This morning I woke up to stinky garbage. it's my own fault. I put some chicken in the garbage and thought "you should take that out" but I was too lazy and thought I'd wait. This is one of those very small moments when God works things out for my good.
While I was praying I was talking about the Detroit Mission Trip. it's hard this year, the same kind of need in Detroit is not the same kind of need that was in Haiti. And no one complains in Haiti. They accept God's will as it comes, maybe sad about it, but no complaining.
God really spoke to my heart that I don't get to choose 'the least of these' that I serve. Because at the end of the day, I don't serve them, I serve Him. I love/hate those moments when He reminds me that I'm a jerk. He is a mighty God and He can calm sea when His children are scared and sometimes He can calm His child in the midst of a storm. (Peace I leave with you; my peace I give you. I do not give to you as the world gives. Do not let your hearts be troubled and do not be afraid. John 14:27)
I started packing for the Detroit Mission Trip, and honestly, I forgot how much work it truly is.

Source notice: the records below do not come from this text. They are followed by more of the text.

Simulation summary

According to SevenNet-0 (machine-learned potential), SbTaO4 (I-4m2) has a lowest zone-center optical phonon frequency (negative if imaginary) of 40.09 cm^-1.

According to DFT (PBE), tetragonal Ca1 O6 Sr1 Ti2 (P4/mmm, no. 123) has a calculated band gap of 1.83 eV.

According to PET-OMat-S (machine-learned potential), trigonal ordered ZnSe₀.₅Te₀.₅ (P3m1, no. 156) (-0.75% biaxial strain in the (11-20) plane) (remark: without LO-TO splitting) has an ω_max(Γ) of 202 cm^-1.

At the LAK level, orthorhombic Al1 N3 Sc2 (Imm2, no. 44) shows an orientationally averaged effective hole mass (harmonic average) of 2.093 m_e.

According to DFT (PBE), orthorhombic C2 N3 Nb6 Si1 (Amm2, no. 38) (+1.6% uniaxial strain along [001]) has an electronic density of states near the Fermi level (within about 0.4 eV) of 0.518 states/eV per atom, an E_strain of 2.150 meV atom⁻¹ and a uniaxial stress (tension positive) of 3.615 GPa.

At the WC level, Sn3GeSi2N8 (C2) (+1.6% uniaxial strain along [010]) shows a calculated lowest direct bandgap of 0.928 eV.

At the rSCAN level, orthorhombic Cd2 S2 Se1 Zn1 (Imm2, no. 44) shows a calculated band gap of 1.60 eV.

According to GW (G0W0 from PBE), GeSi3O8 (C2) (+2.4% biaxial strain in the (001) plane) has a calculated lowest direct bandgap of 8.138 eV.

At the DFT (PBE) level, orthorhombic Ni1 Rb2 Te2 (Immm, no. 71) (+2% uniaxial strain along [010]) shows a unit-cell edge length a of 3.899 angstrom, a unit-cell edge length b of 8.345 angstrom, a c-axis lattice parameter of 10.85 angstrom, a volumetric mass density of 4.561 g cm⁻³, an average nearest-neighbor distance of 3.012 angstrom and a shortest Rb–neighbor distance in the first coordination shell of 3.686 angstrom.

At the DFT (PBE) level, Ge11Si (Cm) (-1% biaxial strain in the (010) plane) (remark: doubtful: the gap is so narrow that the bands may be crossed or inverted) shows a calculated band gap of 0.13 eV.

According to rSCAN, CoFe (Pm-3m) (-1% uniaxial strain along [111]) has a magnetic moment of 2.40 μB/atom. Measurements on unstrained CoFe (CuZn type, Pm-3m) find a saturation moment per atom of 2.35 μB (0 K, ordered state).

According to DFT (PBE), monoclinic In2 Ni3 Sb2 (C2/m, no. 12) has a unit-cell edge length a of 12.21 angstrom, a unit-cell edge length b of 4.113 angstrom, a c-axis lattice parameter of 5.435 angstrom, a volumetric mass density of 8.344 g cm⁻³, an average nearest-neighbor distance of 2.628 angstrom and an angle β between the conventional lattice vectors a and c of 108.7 degrees.

According to SevenNet-l3i5 (machine-learned potential), rhombohedral In1 N4 Sc1 Y2 (R3m, no. 160) has a ΔE_f of -1.27 eV per atom.

At the DFT (PBEsol) level, trigonal Al2 C4 Ti3 W3 (P3̄m1, no. 164) shows an electronic density of states near the Fermi level (within about 0.4 eV) of 0.343 states/eV per atom.

At the DFT (PBE) level, In2O (Pn-3m) shows a calculated band gap of 0.00 eV.

According to DFT (r2SCAN), epsilon-HFeO₂ (Pmn2₁, no. 31) has a volume per atom of 8.4 Å3/atom. In experiments on it, the volume is 8.19 Å³/atom (diffraction).

At the rev-vdW-DF2 level, monoclinic Mo4 S1 Se1 Te6 (Pm, no. 6) (+0.75% uniaxial strain along [010]) shows an orientationally averaged effective hole mass (harmonic average) of 1.935 m_e, an E_strain of 0.490 meV atom⁻¹ and a uniaxial stress (tension positive) of 0.940 GPa.

At the DFT (PBEsol) level, Ge3Sn (P-6m2) shows a K_0 of 60 GPa.

At the DFT (PBEsol) level, CuAu-ordered GaInP2 (P-4m2) (+0.8% biaxial strain in the (001) plane) (remark: without LO-TO splitting) shows an ω_max(Γ) of 332 cm^-1. Experimentally, unstrained GaInP2 (alloy, F-43m) has a highest zone-centre phonon of 372 cm⁻¹ (infrared transmission).

At the DFT (PBEsol) level, YTiGe (P4/nmm) (-1.2% biaxial strain in the (001) plane) shows a strain component in the direction normal to (001) of 0.815 %.

At the DFT (PBEsol) level, Ag5Ti2F13 (C2/m) (remark: doubtful) shows an orientationally averaged effective hole mass (harmonic average) of 3.885 m_e.

At the DFT (PBEsol) level, tetragonal Cd1 O2 Sr1 (P4/mmm, no. 123) shows a calculated band gap of 0.00 eV.

At the DFT (PBEsol) level, Ti8Si5Ge3 (Pm) (+2% biaxial strain in the (001) plane) shows a unit-cell edge length a of 8.553 angstrom, a unit-cell edge length b of 3.680 angstrom, a c-axis lattice parameter of 8.505 angstrom, a volumetric mass density of 5.216 g cm⁻³, an average nearest-neighbor distance of 2.628 angstrom and a shortest Si–neighbor distance in the first coordination shell of 2.610 angstrom.

According to DFT (r2SCAN), WC-type TaC (P-6m2) has a volume per atom of 11.5 Å3/atom. In experiments on TaC (Fm-3m), the volume is 11.04 Å³/atom (diffraction).

According to DFT (PBE), tetragonal Ca1 O6 Pb1 Zr2 (P4/mmm, no. 123) has a calculated band gap of 2.94 eV.

At the DFT (PBEsol) level, monoclinic Ge1 Mg4 O8 Zr1 (C2/m, no. 12) shows a ΔE_f of -2.71 eV per atom.

According to DFT (PBE), MgCuO2 (P4/nmm) (remark: doubtful: it includes the strain energy of another functional's geometry) has a ΔE_f of -1.22 eV per atom.

At the GFN1-xTB (tight binding) level, zincblende AlP (-3% biaxial strain in the (110) plane, other dimensions held) shows an E_strain of 22.03 meV atom⁻¹ and an avg. in-plane stress (+ = tension) of -5.865 GPa.

At the rVV10 level, SnPbSeTe (R3m) (remark: without LO-TO splitting) shows an ω_max(Γ) of 120 cm^-1.

According to DFT (PBEsol), cubic Co1 Mo1 Si1 (F4̄3m, no. 216) has a magnetic moment of 0.19 μB/atom.

At the GW (G0W0 from PBE) level, trigonal B1 In1 N2 (P3m1, no. 156) shows a calculated band gap of 1.47 eV.

At the CHGNet 0.3.0 (machine-learned potential) level, trigonal Mo4 N6 W1 Zr1 (P3m1, no. 156) (+3% uniaxial strain along [1-100]) shows a volume per atom of 10.7 Å3/atom.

I also remember why I start doing it months before I actually go (it's gonna be a LONG - and not in days - weekend!) but I'll get it done, and I actually have one day that I can set up before the team is there, that will help A LOT! A LOT LESS PRESSURE AND STRESS!
I am so thankful to God for changing my heart, and that He keeps after me and changes it more and more like Him everyday!
It's amazing how taking some sweet time to work on a garden (and take out stinky garbage) can really do you some good!